I was just reading an OpenGL FAQ here: http://www.opengl.org/resources/faq/technical/transformations.htm
Look at their section entitled "9.005 Are OpenGL matrices column-major or row-major?" Toward the bottom it says:
"Sadly, the use of column-major format in the spec and blue book has resulted in endless confusion in the OpenGL programming community. Column-major notation suggests that matrices are not laid out in memory as a programmer would expect."
Now, I've been going out of my way to always pass matrix data to OpenGL in column-major order so as not to waste OpenGL's processing time on transpose operations. But does this FAQ's answer imply that I don't need to be doing that?
The FAQ itself is a bit outdated. Technically with OpenGL-3 it is possible to pass matrices in row-order format, by setting the transpose parameter of glUniformMatrix to true.
However personally I find the column major ordering a huge benefit: It allows one to directly access the base vectors of a coordinate system (transformation) a matrix describes. Look at your typical transformation matrix
X_x Y_x Z_x T_x
X_y Y_y Z_y T_y
X_z Y_z Z_z T_z
W_a W_b W_c W_w
X, Y and Z are the base vectors of the coordinate system you're transforming into, T is the offset.

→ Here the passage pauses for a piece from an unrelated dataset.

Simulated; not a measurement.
{"material": "amorphous SiO₂/largely crystalline HfO₂ with an oxide layer of 75% V and 25% Ge", "family": "dipole layers between amorphous silica and largely crystalline hafnia", "design": {"dopant": "Ge", "codopant": "V", "share": 75}, "added_cations_1e14_per_cm2": {"Ge": 1.81, "V": 5.44}, "method": "Learned potentials made this structure. NEP89 quenched the two films, and PET-MAD relaxed them, and then, with every mass set to 25 u, melted the middle of the stack at 5000 K, held it at 3200 K for 4.5 ps, cooled it to 1400 K in 9 ps and then to 100 K, and relaxed it. r²SCAN at 500 eV (PAW, Γ point, dipole correction) then relaxed it for up to 12 steps, towards 0.12 eV/Å. Atoms tagged 0 stayed where the potentials put them, and those tagged 2 moved as one body. The undoped stacks' and crystalline oxides' values were calculated beforehand in the DFT code, with the same PAW files. A threshold shift is the vacuum step of a blank, which is the same stack with a layer of HfO₂, less this stack's.", "check_against_measurements": "This method missed its check: for six elements, differences between mean shifts were 0.32 V off, where 0.25 was allowed and predicting no change gives 0.44. That supports a large change's direction, and not its size. The other quantities are unchecked. No measured shift was compared for Ge. No measured shift was compared for V.", "limits": "There is no silicon channel, gate metal or fixed charge, and the layer was put at the interface by hand. The potentials have no explicit long-range electrostatics. PET-MAD's energies favour large dipoles more than r²SCAN's do, so it probably exaggerates differences between layers. The slab's free faces can set its gap. The melt's height is fixed by an assumed volume for each oxide, which the added thickness mostly repeats.", "note": "This is one small glass. Its step scatters from glass to glass by 0.6 to 1.2 V, depending on the layer, so only the mean of many is a prediction. A state's shares are as the DFT code divides it among the atoms, and another division would give other shares.", "zero_of_the_shifts": "The blank only adds HfO₂ to HfO₂, which should shift nothing, yet its vacuum step lies 0.26 ± 0.05 V from that of the stack with no layer, for an unknown cause. So the zero of these shifts is unsure by about that much, and those from the blank were mostly more negative than the measured ones.", "threshold_shift_of_all_cells_V": {"mean": -0.283, "standard_error": 0.065, "cells": 126, "mean_from_the_stack_with_no_layer": -0.012}, "r2SCAN": {"vacuum_step_hafnia_less_silica_eV": -0.771, "slab_gap_eV": 1.692, "highest_filled_state_shares": {"O": 0.95, "Si": 0.0, "Hf": 0.05, "V": 0.0, "Ge": 0.0}, "lowest_empty_state_shares": {"O": 0.24, "Si": 0.01, "Hf": 0.01, "V": 0.74, "Ge": 0.0}, "threshold_shift_V": -0.644, "largest_force_left_eV_per_angstrom": 0.08, "dopants": {"Ge": {"effective_coordination_number": 4.96, "oxygen_bond_angstrom": 1.838, "share_of_its_oxygens_on_Si": 0.1, "share_of_its_oxygens_on_Hf": 0.8}, "V": {"effective_coordination_number": 3.77, "oxygen_bond_angstrom": 1.71, "share_of_its_oxygens_on_Si": 0.22, "share_of_its_oxygens_on_Hf": 0.65}}, "Si_O_Si_bridges": 44, "oxygens_on_one_Si": 8, "O_O_bonds": 0}, "structure_from_the_learned_potentials": {"cell_angstrom": [10.5, 10.5, 30.0], "elements": "O O O O O Si Si O Si Si Si O Si Si O O O Si O Si Si O O Si Si Si O O O O O Si O O O O O O O O Si O O O Si O O O O O O O O Si O O O Si Si O Si Si Si O Si O Si O O O O O Hf O O O Hf O Hf O O O O O O O Hf O O O Hf Hf O O O O Hf O O O O O O Hf Hf O Hf O Hf O O Hf O O Hf Hf O O Hf O Hf O Hf O Hf O Hf O O Hf O Hf O O Hf O O O O O O O Hf Hf V O O O O O O O O V Ge O O O V V O O O V Ge O O V O O O", "tags": "101011000000111100101101001100010011001110100001010111001011010010110110211222221212112212212221212111111112222111222112211211122212121221211211111111111111111111111111111", "positions_angstrom": [[9.633, 7.432, 10.509], [6.463, 9.793, 5.356], [8.231, 6.011, 12.282], [7.145, 3.904, 5.736], [6.604, 7.984, 12.249], [9.395, 0.766, 9.146], [5.062, 9.721, 6.194], [4.737, 3.018, 6.28], [2.286, 0.317, 6.273], [1.471, 7.931, 7.542], [6.609, 5.971, 8.629], [3.157, 4.156, 8.01], [1.841, 5.352, 12.06], [9.466, 5.99, 11.257], [1.273, 8.109, 9.129], [1.964, 3.87, 12.774], [5.326, 6.929, 8.254], [5.747, 4.28, 6.471], [2.528, 6.676, 12.734], [3.699, 2.698, 7.469], [0.266, 8.588, 10.292], [3.893, 8.591, 11.697], [3.79, 0.089, 5.637], [0.985, 2.878, 13.653], [8.681, 3.822, 6.304], [6.807, 9.943, 8.623], [10.054, 10.006, 9.93], [5.717, 0.454, 14.623], [4.597, 8.189, 6.084], [6.177, 4.528, 8.022], [0.676, 4.201, 8.648], [3.872, 1.823, 10.14], [8.748, 3.639, 7.924], [8.982, 10.395, 5.416], [0.269, 5.675, 12.122], [6.649, 6.081, 10.241], [1.889, 9.407, 6.985], [8.011, 6.479, 7.908], [9.77, 2.19, 9.84], [7.756, 0.632, 9.197], [2.158, 4.083, 9.32], [4.516, 2.015, 8.688], [4.858, 2.4, 11.317], [9.978, 0.842, 7.633], [9.97, 1.032, 6.017], [5.452, 10.163, 7.733], [8.366, 7.775, 5.593], [2.452, 2.637, 10.068], [2.732, 6.909, 7.29], [1.177, 8.711, 11.614], [0.962, 0.732, 5.409], [5.082, 1.769, 17.32], [3.767, 0.214, 10.306], [2.478, 8.318, 12.5], [9.45, 2.54, 5.657], [2.49, 1.681, 7.147], [5.729, 10.495, 12.06], [7.912, 9.303, 5.934], [4.844, 9.666, 10.931], [6.04, 9.228, 9.898], [9.066, 6.73, 6.648], [6.735, 6.438, 11.828], [4.341, 6.862, 6.945], [4.889, 5.607, 6.04], [1.926, 0.003, 14.846], [9.337, 5.275, 5.966], [9.728, 3.681, 9.187], [2.292, 9.224, 13.848], [0.046, 7.358, 6.978], [2.345, 5.192, 10.502], [9.198, 4.775, 10.228], [7.828, 9.237, 7.568], [9.576, 9.391, 23.104], [9.469, 5.936, 20.978], [6.914, 2.682, 20.48], [0.189, 0.641, 22.825], [6.908, 7.641, 24.195], [5.756, 2.391, 24.635], [4.317, 2.389, 23.115], [2.948, 9.383, 24.577], [6.881, 5.81, 20.585], [0.504, 5.892, 24.641], [6.719, 4.296, 18.407], [5.757, 5.894, 24.635], [4.768, 3.064, 13.998], [6.367, 8.127, 19.661], [6.909, 4.142, 24.201], [2.947, 5.886, 24.588], [3.843, 7.46, 19.058], [0.19, 4.139, 22.828], [9.574, 2.391, 23.107], [4.864, 9.392, 19.161], [2.911, 0.64, 22.63], [5.437, 4.139, 22.819], [2.948, 2.382, 24.594], [0.35, 0.134, 18.637], [9.575, 5.891, 23.103], [4.235, 4.394, 18.959], [0.505, 2.388, 24.644], [5.484, 9.508, 17.149], [4.234, 2.625, 20.837], [8.222, 9.377, 16.751], [8.8, 9.48, 20.826], [9.589, 0.364, 16.862], [8.145, 4.259, 20.455], [3.203, 0.267, 15.798], [6.805, 9.528, 13.459], [5.438, 7.637, 22.809], [4.32, 5.887, 23.114], [2.914, 7.627, 22.629], [8.196, 2.395, 24.573], [8.104, 7.602, 20.474], [6.349, 8.317, 14.983], [1.546, 8.716, 20.463], [1.657, 7.636, 24.214], [1.655, 4.136, 24.22], [8.164, 4.141, 22.616], [9.673, 4.152, 19.108], [2.962, 4.191, 20.533], [8.164, 0.645, 22.615], [6.905, 0.642, 24.198], [1.787, 6.058, 20.319], [10.468, 2.216, 19.267], [8.196, 9.392, 24.565], [0.155, 6.112, 19.069], [0.172, 2.306, 17.19], [7.83, 0.762, 20.445], [2.912, 4.129, 22.636], [0.506, 9.389, 24.642], [4.321, 9.388, 23.107], [8.958, 4.334, 16.487], [1.657, 0.637, 24.216], [1.018, 7.858, 18.065], [0.192, 7.642, 22.82], [5.394, 2.62, 19.138], [5.757, 9.391, 24.628], [8.196, 5.895, 24.567], [2.986, 9.95, 18.496], [8.166, 7.639, 22.613], [9.013, 7.156, 18.785], [4.166, 6.007, 21.045], [5.435, 0.641, 22.813], [7.071, 5.126, 16.57], [5.387, 6.115, 19.247], [1.468, 9.28, 18.848], [5.953, 0.517, 19.697], [8.1, 6.809, 16.009], [4.075, 9.047, 21.015], [0.91, 5.104, 17.415], [8.639, 10.292, 13.31], [7.248, 2.009, 13.073], [1.54, 1.444, 14.12], [8.753, 1.508, 15.368], [8.693, 1.518, 13.651], [4.892, 0.406, 16.223], [0.717, 3.828, 14.959], [1.62, 2.972, 19.86], [10.021, 2.529, 12.988], [7.095, 8.095, 16.477], [0.057, 3.938, 16.546], [0.606, 10.197, 15.757], [8.621, 1.172, 18.629], [9.363, 2.276, 20.964], [4.993, 1.64, 12.936], [2.976, 7.523, 20.722], [6.158, 6.805, 17.456], [7.2, 4.219, 14.645], [5.658, 4.55, 14.14], [3.596, 0.946, 12.99], [5.181, 5.283, 15.566], [5.659, 5.538, 12.67]]}, "structure_after_r2SCAN": {"cell_angstrom": [10.5, 10.5, 30.0], "elements": "O O O O O Si Si O Si Si Si O Si Si O O O Si O Si Si O O Si Si Si O O O O O Si O O O O O O O O Si O O O Si O O O O O O O O Si O O O Si Si O Si Si Si O Si O Si O O O O O Hf O O O Hf O Hf O O O O O O O Hf O O O Hf Hf O O O O Hf O O O O O O Hf Hf O Hf O Hf O O Hf O O Hf Hf O O Hf O Hf O Hf O Hf O Hf O O Hf O Hf O O Hf O O O O O O O Hf Hf V O O O O O O O O V Ge O O O V V O O O V Ge O O V O O O", "tags": "101011000000111100101101001100010011001110100001010111001011010010110110211222221212112212212221212111111112222111222112211211122212121221211211111111111111111111111111111", "positions_angstrom": [[9.736, 7.437, 10.578], [6.463, 9.793, 5.356], [8.312, 6.011, 12.283], [7.145, 3.904, 5.736], [6.767, 8.046, 12.17], [9.408, 0.761, 9.152], [5.062, 9.721, 6.194], [4.737, 3.018, 6.28], [2.286, 0.317, 6.273], [1.471, 7.931, 7.542], [6.609, 5.971, 8.629], [3.157, 4.156, 8.01], [1.945, 5.362, 12.021], [9.559, 5.974, 11.278], [1.3, 8.119, 9.126], [2.179, 3.879, 12.694], [5.326, 6.929, 8.254], [5.747, 4.28, 6.471], [2.612, 6.693, 12.688], [3.699, 2.698, 7.469], [0.335, 8.61, 10.314], [4.016, 8.597, 11.697], [3.79, 0.089, 5.637], [1.236, 2.893, 13.613], [8.681, 3.822, 6.304], [6.807, 9.943, 8.623], [10.085, 10.008, 9.938], [6.012, 0.482, 14.558], [4.597, 8.189, 6.084], [6.177, 4.528, 8.022], [0.676, 4.201, 8.648], [3.92, 1.857, 10.164], [8.748, 3.639, 7.924], [8.982, 10.395, 5.416], [0.359, 5.605, 12.13], [6.69, 6.084, 10.238], [1.889, 9.407, 6.985], [8.011, 6.479, 7.908], [9.777, 2.189, 9.84], [7.77, 0.622, 9.203], [2.164, 4.088, 9.313], [4.516, 2.015, 8.688], [4.951, 2.437, 11.301], [9.978, 0.842, 7.633], [9.97, 1.032, 6.017], [5.452, 10.163, 7.733], [8.366, 7.775, 5.593], [2.49, 2.66, 10.086], [2.732, 6.909, 7.29], [1.297, 8.766, 11.599], [0.962, 0.732, 5.409], [5.421, 1.781, 17.254], [3.832, 0.252, 10.37], [2.594, 8.333, 12.478], [9.45, 2.54, 5.657], [2.49, 1.681, 7.147], [5.902, 10.538, 11.99], [7.912, 9.303, 5.934], [4.932, 9.696, 10.944], [6.06, 9.203, 9.873], [9.066, 6.73, 6.648], [6.835, 6.482, 11.812], [4.341, 6.862, 6.945], [4.889, 5.607, 6.04], [2.202, 0.028, 14.814], [9.337, 5.275, 5.966], [9.732, 3.68, 9.187], [2.474, 9.23, 13.826], [0.046, 7.358, 6.978], [2.381, 5.239, 10.442], [9.237, 4.788, 10.229], [7.828, 9.237, 7.568], [10.019, 9.437, 23.04], [9.912, 5.98, 20.905], [7.344, 2.742, 20.39], [0.632, 0.688, 22.761], [7.35, 7.687, 24.131], [6.199, 2.437, 24.571], [4.76, 2.436, 23.051], [3.391, 9.429, 24.513], [7.328, 5.846, 20.482], [0.947, 5.938, 24.576], [7.104, 4.339, 18.282], [6.2, 5.941, 24.571], [5.026, 3.09, 13.994], [6.808, 8.166, 19.553], [7.351, 4.188, 24.136], [3.39, 5.932, 24.524], [4.271, 7.506, 18.992], [0.632, 4.186, 22.764], [10.016, 2.438, 23.043], [5.297, 9.436, 19.091], [3.354, 0.686, 22.566], [5.879, 4.186, 22.755], [3.391, 2.428, 24.53], [0.767, 0.197, 18.576], [10.018, 5.938, 23.039], [4.653, 4.435, 18.893], [0.947, 2.435, 24.58], [5.833, 9.527, 17.053], [4.664, 2.671, 20.76], [8.577, 9.428, 16.744], [9.222, 9.53, 20.755], [9.916, 0.431, 16.838], [8.593, 4.301, 20.407], [3.507, 0.284, 15.729], [7.069, 9.6, 13.357], [5.881, 7.684, 22.745], [4.762, 5.934, 23.05], [3.357, 7.674, 22.565], [8.638, 2.441, 24.508], [8.529, 7.654, 20.402], [6.763, 8.376, 14.889], [1.995, 8.782, 20.41], [2.099, 7.683, 24.15], [2.098, 4.182, 24.156], [8.607, 4.187, 22.552], [10.091, 4.191, 19.024], [3.401, 4.242, 20.476], [8.607, 0.692, 22.551], [7.348, 0.688, 24.134], [2.227, 6.116, 20.255], [10.904, 2.265, 19.21], [8.638, 9.438, 24.501], [0.591, 6.165, 19.013], [0.533, 2.363, 17.122], [8.249, 0.81, 20.404], [3.355, 4.175, 22.572], [0.948, 9.435, 24.578], [4.764, 9.434, 23.042], [9.316, 4.38, 16.397], [2.1, 0.684, 24.152], [1.473, 7.908, 18.027], [0.635, 7.688, 22.756], [5.812, 2.659, 19.062], [6.199, 9.437, 24.564], [8.639, 5.941, 24.503], [3.412, 10.009, 18.446], [8.609, 7.685, 22.549], [9.469, 7.226, 18.728], [4.616, 6.054, 20.976], [5.877, 0.688, 22.749], [7.445, 5.186, 16.478], [5.807, 6.149, 19.172], [1.89, 9.346, 18.794], [6.383, 0.562, 19.632], [8.5, 6.864, 15.942], [4.531, 9.09, 20.948], [1.301, 5.178, 17.33], [8.912, 10.346, 13.202], [7.472, 2.034, 13.025], [1.774, 1.45, 14.066], [9.028, 1.522, 15.314], [8.936, 1.557, 13.601], [5.197, 0.423, 16.163], [1.059, 3.86, 14.915], [2.047, 3.059, 19.763], [10.263, 2.572, 12.958], [7.478, 8.144, 16.403], [0.42, 4.001, 16.506], [0.914, 10.225, 15.755], [9.026, 1.224, 18.586], [9.798, 2.322, 20.897], [5.222, 1.677, 12.912], [3.417, 7.58, 20.656], [6.537, 6.86, 17.358], [7.47, 4.302, 14.545], [5.884, 4.595, 14.142], [3.85, 0.945, 13.068], [5.472, 5.294, 15.596], [5.76, 5.633, 12.712]]}, "run_times": ["melt and quench of 2 cells with the learned potential PET-MAD, 64 runs (171 atoms): 2,425 to 5,981 s each on 4 vCPUs (AMD EPYC, Intel Xeon).", "r²SCAN relaxation, 128 runs (171 atoms): 120 to 1,253 s each on 16 vCPUs (AMD EPYC, Intel Xeon).", "HSE06 single point, 4 runs (171 atoms): 640 to 1,909 s each on 16 vCPUs (AMD EPYC, Intel Xeon)."]}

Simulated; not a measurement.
{"formula": "Lu3BiSn4O14", "space_group": "R-3m", "property": "effective masses", "method": {"name": "r²SCAN without spin–orbit coupling or phonons, as the bare bands' conductivity masses, averaged over each edge's carriers at 300 K", "program": "The DFT code and BoltzTraP2 26.3.1", "known_error": "In our tests against HSE06 with spin–orbit coupling, r²SCAN's mean masses were 8% off for the electrons of 12 semiconductors and 13% off for the holes of nine, which were mostly too light."}, "notes": ["A carrier's mass is the harmonic mean over directions.", "The distance to the next band is the least at one k-point, among the states within 0.1 eV of the edge.", "Spin–orbit coupling on its heavy atoms can change the masses markedly.", "r²SCAN puts lutetium's filled 4f level too high, so it may form the valence top here or mix into it, where a real crystal's doesn't.", "Coordinates of k are in the reciprocal axes of the conventional cell."], "caution": "Some of these results are doubtful; see the notes after them.", "values": {"electron_mass_mₑ": 0.51, "electron_masses_by_direction_mₑ": {"in the ab plane": 0.58, "along c": 0.41}, "electron_density_of_states_mass_mₑ": 0.5, "effective_density_of_conduction_states_at_300_K_per_cm3": 8.8e+18, "conduction_bottom_at": "Γ", "distance_to_the_next_conduction_band_eV": 1.63, "hole_mass_mₑ": 2.4, "hole_masses_by_direction_mₑ": {"in the ab plane": 7.6, "along c": 1.0}, "hole_density_of_states_mass_mₑ": 7.6, "effective_density_of_valence_states_at_300_K_per_cm3": 5.2e+20, "valence_top_at": "zone-boundary point k = (0, 0, 1.5)", "distance_to_the_next_valence_band_eV": 0.23}, "structure": {"cell": {"a": 7.355, "c": 17.91}, "sites": [["Lu", "9d", 0.5, 0, 0.5], ["Bi", "3a", 0, 0, 0], ["Sn", "3b", 0, 0, 0.5], ["Sn", "9e", 0.5, 0, 0], ["O", "6c", 0, 0, 0.1311], ["O", "18h", 0.1393, 0.8607, 0.6983], ["O", "18h", 0.1417, 0.8583, 0.4461]], "relaxed_in": "r²SCAN", "starting_structure": "a guess, made by putting other elements into another crystal's structure, and relaxing or resizing it with learned potentials"}, "ground_state": {"method": "r²SCAN", "program": "dft", "energy_above_hull_meV_per_atom": 7, "magnetic_order": "none"}, "notes_on_the_results": {"notes": ["HSE06 puts the valence top near k = (0.16, 0.16, 1.5), so the holes' masses may differ from these.", "The remaining notes are on the crystal's structure and ground state.", "Without spin–orbit coupling, a wide gap in r²SCAN of an oxide of Bi is typically within about 10% of the measured edge of absorption."]}, "run_times": {"this_property": ["r²SCAN single point with band energies, 5 runs (22 atoms, 50 k-points): from 9 s (bands at 32 k-points) to 53 s (bands at 320 k-points) on 16 vCPUs (Intel Xeon), summing to 2.7 min.", "r²SCAN single point with band energies (22 atoms, 50 k-points, bands at 22 k-points): 11 s on 4 vCPUs (Intel Xeon).", "BoltzTraP2, band interpolation and Boltzmann transport (22 atoms, 4 bands, 464 irreducible k-points): 12 s on 4 vCPUs (Intel Xeon).", "Together these used 44 vCPU-minutes."]}}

Now look at the indexing used by OpenGL
0 4 8 c
1 5 9 d
2 6 a e
3 7 b f
So at offset 0 you find the X vector, at offset 4 you find Y, offset 8 gives Z and offset c gives T. You can access them directly, pass them to vector manipulating functions like
float vec4_length3(float v[4]);
in a direct way:
float M[16] = {...};
float T_length = vec4_length3(&M[c]);
instead of first having to scrap those vectors from the matrix piece by piece.